*Work order A*:
With reference to the text about Maxwell, determine whether each statement agrees with it, answering yes or no and quoting the deciding words exactly: (i) Maxwell's father is from Haiti; (ii) Maxwell was among the founders of the neo soul movement; (iii) Maxwell was born in May 1973.
*Work order B*:
In one to three sentences, explain why the commenter joanne, in the text about Maxwell, objects to describing someone as being of "Cuban or Puerto-Rican descent".

--- Extract to read ---

Joe Seer /

Birth Name: Gerald Maxwell Rivera

Place of Birth: Brooklyn, New York City, New York, U.S.

Date of Birth: May 23, 1973

*Puerto Rican (father)
*Haitian (mother)

Maxwell is an American musician, singer, songwriter, and record producer. Maxwell, along with D’Angelo and Erykah Badu, founded the neo soul movement in the 1990s. He is also known as Musze, Muze, X’Mosque, and Mennard.

Maxwell has stated:

I’m from Brooklyn, New York… My family is from the West Indies: My mother is from Haiti and my father is Puerto Rican.


Curious about ethnicity

25 Responses

  1. Loveshowers says:

    Yes , all should be proud of their ancestry & accomplishments!

  2. KissOfDanger says:

    100% sexy.

  3. joanne says:

    I don’t understand when you say someone is Cuban or Puerto-Rican descent. These are not races or ethnicities, these are either the country of their ancestral origin or their birthplace. Someone from Cuba or Puerto Rico can either be white, black or asian, what is so hard for Americans to understand. Someone cannot be Scottish, Irish,Italian and German – this means that they are Caucasian but that their ancestors came from these places. People are either black, white, asian or variants of these races. Please !

    • Kimmel says:

      Not everyone subscribes to ‘black, white’ etc. For example, some in Dominican Republic don’t even classify themselves under race. If I say ‘Black’ in Australia, you’ll have Aboriginals and Australasian claiming they are. If I go to some North African country they don’t see themselves as ‘White’ but whatever their country is. Again, the same with Hawaiians – they’re not Asians, and may even refer to themselves as native, Polynesian – not a colour.

--- Raw data ---

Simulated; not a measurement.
{"formula": "Ba2MgB6O12", "space_group": "R-3", "property": "quasiparticle band gap", "method": {"name": "G₀W₀ from r²SCAN, without phonons or spin–orbit coupling, but for the values that name the coupling", "program": "dft", "known_error": "In our tests on 11 crystals to which it gave over 7 eV, G₀W₀ from r²SCAN missed the measured band gap by 0.45 eV on average and by up to 0.9, and was too wide in all five oxides and too narrow in three of four fluorides."}, "notes": ["For the gap with spin–orbit coupling, each band edge is moved as the coupling moves it in r²SCAN.", "Excitons absorb light below this gap: by some tens of meV in a covalent semiconductor, by up to several tenths of an eV in an oxide, and by 1 to 4 eV where molecular ions or separate groups, such as NO₂⁻ or VO₄³⁻, hold them.", "The DFT code gives the quasiparticle levels, and our own scripts extrapolate them in plane waves and k-points and interpolate them onto a denser mesh of k-points.", "Coordinates of k are in the reciprocal axes of the conventional cell."], "structure": {"cell": {"a": 7.079, "c": 16.611}, "sites": [["Ba", "6c", 0, 0, 0.2114], ["Mg", "3a", 0, 0, 0], ["B", "18f", 0.0563, 0.2245, 0.5885], ["O", "18f", 0.005, 0.7674, 0.0794], ["O", "18f", 0.0534, 0.2153, 0.4113]], "relaxed_in": "r²SCAN", "starting_structure": "a measured one from the Crystallography Open Database"}, "values": {"band_gap_eV": 8.55, "gap_type": "indirect", "valence_top_at": "near k = (0.39, 0.33, 0.06)", "conduction_bottom_at": "Γ", "least_direct_gap_eV": 8.91, "least_direct_gap_at": "Γ", "numerical_error_eV": 0.1, "quasiparticle_weight_at_valence_top": 0.8, "quasiparticle_weight_at_conduction_bottom": 0.87, "gap_between_the_same_states_in_r²SCAN_eV": 6.1, "gap_between_the_same_states_with_bare_exchange_eV": 15.9, "band_gap_with_spin_orbit_eV": 8.55, "valence_top_with_spin_orbit_at": "near k = (0.36, 0.33, 0.19)", "least_direct_gap_with_spin_orbit_eV": 8.91}, "measured": ["Measured: optical gap 6.97 eV (single crystal, UV transmission cut-off)."], "ground_state": {"method": "r²SCAN", "program": "dft", "energy_above_hull_meV_per_atom": 0, "band_gap_eV": 6.1, "magnetic_order": "none"}, "notes_on_the_results": {"notes": ["On 27 k-points, with the screening and the empty bands cut off at 100 eV, G₀W₀'s gap is an unconverged 7.92 eV. Extrapolating the mesh, from 8 and 27 points, changes that by −0.01 eV. Extrapolating the basis, by runs with harder PAW files and cutoffs of up to 260 eV on a coarser mesh, and by a remainder that is fitted to higher cutoffs in small cells, changes it by +0.63 eV. The numerical error is about ±0.10 eV, mostly from the basis.", "Leaving out phonons usually makes so wide a gap wider than the real one, but G₀W₀ itself can fall short here, and the two errors then partly cancel: against measured gaps with the phonons' narrowing removed, G₀W₀ from r²SCAN was 0.3 eV too narrow in MgO and 0.9 in LiF.", "Spin–orbit coupling changes r²SCAN's gap by under 0.02 eV."]}, "run_times": {"this_property": ["G₀W₀@r²SCAN quasiparticle energies with their ground state, 4 runs (21 atoms): from 11 s (4 k-points, 606 bands, 100 eV screening cutoff) to 31 s (4 k-points, 1,217 bands, 165 eV screening cutoff) on 4 vCPUs (AMD EPYC), summing to 75 s.", "G₀W₀@r²SCAN quasiparticle energies with their ground state, 2 runs (21 atoms): 13 s (3×3×3 k-mesh, 606 bands, 100 eV screening cutoff) and 31 s (4 k-points, 2,348 bands, 260 eV screening cutoff) on 16 vCPUs (AMD EPYC).", "r²SCAN single point with band energies, 2 runs (21 atoms, 50 k-points): 9 s (bands at 5 k-points) and 10 s (bands at 2 k-points) on 4 vCPUs (AMD EPYC).", "r²SCAN+SOC single point with band energies (21 atoms, 50 k-points, with a search for the band edges over many further k-points): 16 s on 16 vCPUs (AMD EPYC).", "Together these used 22 vCPU-minutes."]}}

---

*Answer area A*:
(i) No: "My mother is from Haiti and my father is Puerto Rican."
(ii) Yes: "Maxwell, along with D’Angelo and Erykah Badu, founded the neo soul movement in the 1990s."
(iii) Yes: "Date of Birth: May 23, 1973"

*Answer area B*:
The commenter joanne argues that these terms do not name races or ethnicities but either the country of a person's ancestral origin or their birthplace. According to the comment, someone from Cuba or Puerto Rico can be white, black or Asian.